Inter Press Service | 14 October 2007
India, Brazil, South Africa - the Power of Three
By Paulo Jorge
JOHANNESBURG, Oct 14 (IPS) — Brazil, India and South Africa will intensify their campaign for permanent seats on the United Nations Security Council when their leaders meet in the South African capital, Pretoria, on Oct. 17. President Luiz Inácio da Silva of Brazil, President Thabo Mbeki of South Africa and Indian Prime Minister Manmohan Singh will discuss U.N. reforms and other issues of common interest at the second IBSA (India, Brazil, South Africa) summit later this week.
All three countries are strong candidates to take up permanent seats on an expanded Security Council, and appear certain to support each other’s efforts to represent their regions. This mutual endorsement will lend considerable weight to their respective bids, but at the same time could alienate them from potential supporters in their own regions.
IBSA was conceived in 2003 to counterbalance the powerful Group of Eight alliance of industrialised countries and to promote South-South cooperation. The three regional powers saw themselves as champions of developing world causes, and they felt that by forging closer ties between themselves they would be able to improve co-operation and trade between their regions.
South Africa is the super power of the Southern African Customs Union and the Southern African Development Community, Brazil is by far the most influential member of the Mercosur trading bloc of South America, and India has the largest economy in southern Asia.
Ahead of the summit, a number of related activities will take place in Sandton, Johannesburg. These include meetings of 14 working groups, the IBSA Woman’s Initiative, IBSA Academics Forum and IBSA Business Forum, as well as a seminar on technology transfer and a number of cultural events.
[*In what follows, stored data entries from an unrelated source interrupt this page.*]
formula, space group, case, theory, E_surf [J m⁻²], experimental value
monoclinic ZnTiN2 (zinc titanium nitride), P2_1, (101) surface, r2SCAN+rVV10, 1.7, -
monoclinic TiO2 (titanium dioxide), C2/m, (20-1) surface, r2SCAN, 0.8, "TiO2 (rutile, P42/mnm): mean surface energy = 2.2 J/m² (calorimetry)"
hexagonal Ni2WP4, P-6m2, "(10-10) surface, spin polarization neglected", r2SCAN, 1.2, -
hexagonal VTa3P4, P6_3/mmc, (10-18) surface, r2SCAN, 2.1, -
trigonal Ta4Mg3O12F2, P3, (10-10) surface, r2SCAN, 1.3, -
orthorhombic TiAlLaBaO6, Pmmm, (101) surface, r2SCAN, 1.2, -
tetragonal ordered Sn0.2Ge0.8, I4_1/a, (101) surface, r2SCAN+rVV10, 1.2, -
orthorhombic Sn2GeO6, Pbcn, (031) surface, r2SCAN+rVV10, 1.8, -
Calculated properties

When NbCu7 (Fm-3m) is calculated with DFT-r2SCAN, the mean atomic volume is 13 Å3/atom.
We ran MACE-MPA-0+D3(BJ) (machine-learned potential) on triclinic C6H16O14 (P-1, no. 2) and found that its mean atomic volume is 8 Å3/atom. In the lab, it shows a volume of 7.50 Å³/atom (295 K, diffraction).
When rhombohedral Cu3Ni2AgIn2 (R3m, no. 160) is calculated with DFT-r2SCAN, the mean atomic volume is 14 Å3/atom.
We ran SevenNet-0 (machine-learned potential) on VCoGe2 (P4/nmm) (remark: doubtful: it relaxed to a cell whose proportions differ from the given one's by over 8%) and found that its mean atomic volume is 14 Å3/atom.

Compound  Space group  Theory  Vzz(Cu) [×10²¹ V/m²]  Quadrupole asymmetry parameter for copper  Absolute value of eQV_zz/h at the copper nucleus [MHz]  Cu NQR frequency ν_NQR (highest line) [MHz]  Vzz(Ag) [×10²¹ V/m²]  Quadrupole asymmetry parameter for silver
intermetallic CuAgGa  C2/m, No. 12  r²SCAN  -0.99  0.41  5.26  2.70  -3.87  0.54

The 14 working groups representing various government departments cover agriculture, climate change, defence, education, energy, health, technology, social issues, tourism, trade and transport — amongst others.
The three IBSA countries drew together as they share common political objectives, representing emerging nations with similar socio-political goals. All three have rapidly growing economies, while at the same time large proportions of their populations are struggling to lift themselves out of poverty.
IBSA leaders have tried to transform their political and economic parallels into a basis for greater economic co-operation. They argue that working together, they will have greater leverage when negotiating with countries of the North for better trade conditions under the auspices of the World Trade Organisation (WTO).
Since IBSA was formed in 2003, trade between the three member states has increased considerably. As ambassador Jerry Matjila, head of the Asia and Middle East section of the South African Department of Foreign Affairs has remarked, "Trade figures are healthy and stand now at between six and seven billion dollars."
He was optimistic that when a new free trade agreement is signed, the prospects for growth would be even greater: "...when we create a common framework (trilateral agreement) then we might well reach our target of ten billion dollars."
In spite of Matjila’s enthusiasm for the future of trilateral trade, a reality check reveals that all three IBSA members still do by far most of their business with industrialised countries.
In WTO trade figures for 2005, Brazil, India and South Africa list the European Union as their number one destination for exports, and the biggest source of imports. None of the IBSA countries features in the lists of the top five trading partners of any of the other member states.
Trilateral trade has grown impressively, but off a very low baseline. The WTO says that from 2004 to 2006, Brazil’s trade with India increased by 170 percent and its trade with South Africa by 86 percent.
While trade between the three countries is likely to carry on growing in the immediate future, it is unlikely to reach the lofty goals set by IBSA leaders, say certain commentators. "All three countries are essentially competitors for export share to developed markets," Dirk Ernst van Seventer, senior economist at Trade and Industrial Policy Strategies, a Johannesburg think-tank, explains.
He says that the IBSA member states will have to make significant sacrifices in their domestic economies in order to make the trading bloc less competitive internally, but more competitive externally. Van Seventer implied that he did not believe IBSA governments would make the short term political sacrifices required to attain the desired long term economic goals.
Da Silva, on his seventh trip to the African continent, is making controversial stopovers en route to the IBSA summit. Brazilian media have been critical of the leader, who has always been outspoken about his commitment to democratic values, yet chose to visit three countries with dubious track records in the practice of democracy: Burkina Faso, the Republic of Congo and Angola.
The Brazilian president will meet his Burkinabé counterpart, Blaise Compaoré, on Oct. 15, the 20th anniversary of the coup d’etat that brought Compaoré to power and saw the murder of his former ally, Thomas Sankara.
Congolese President Denis Sassou-Nguesso and President José Eduardo dos Santos of Angola have both held onto power firmly since 1979.
Singh will pay a short visit to Nigeria on his way to the IBSA summit.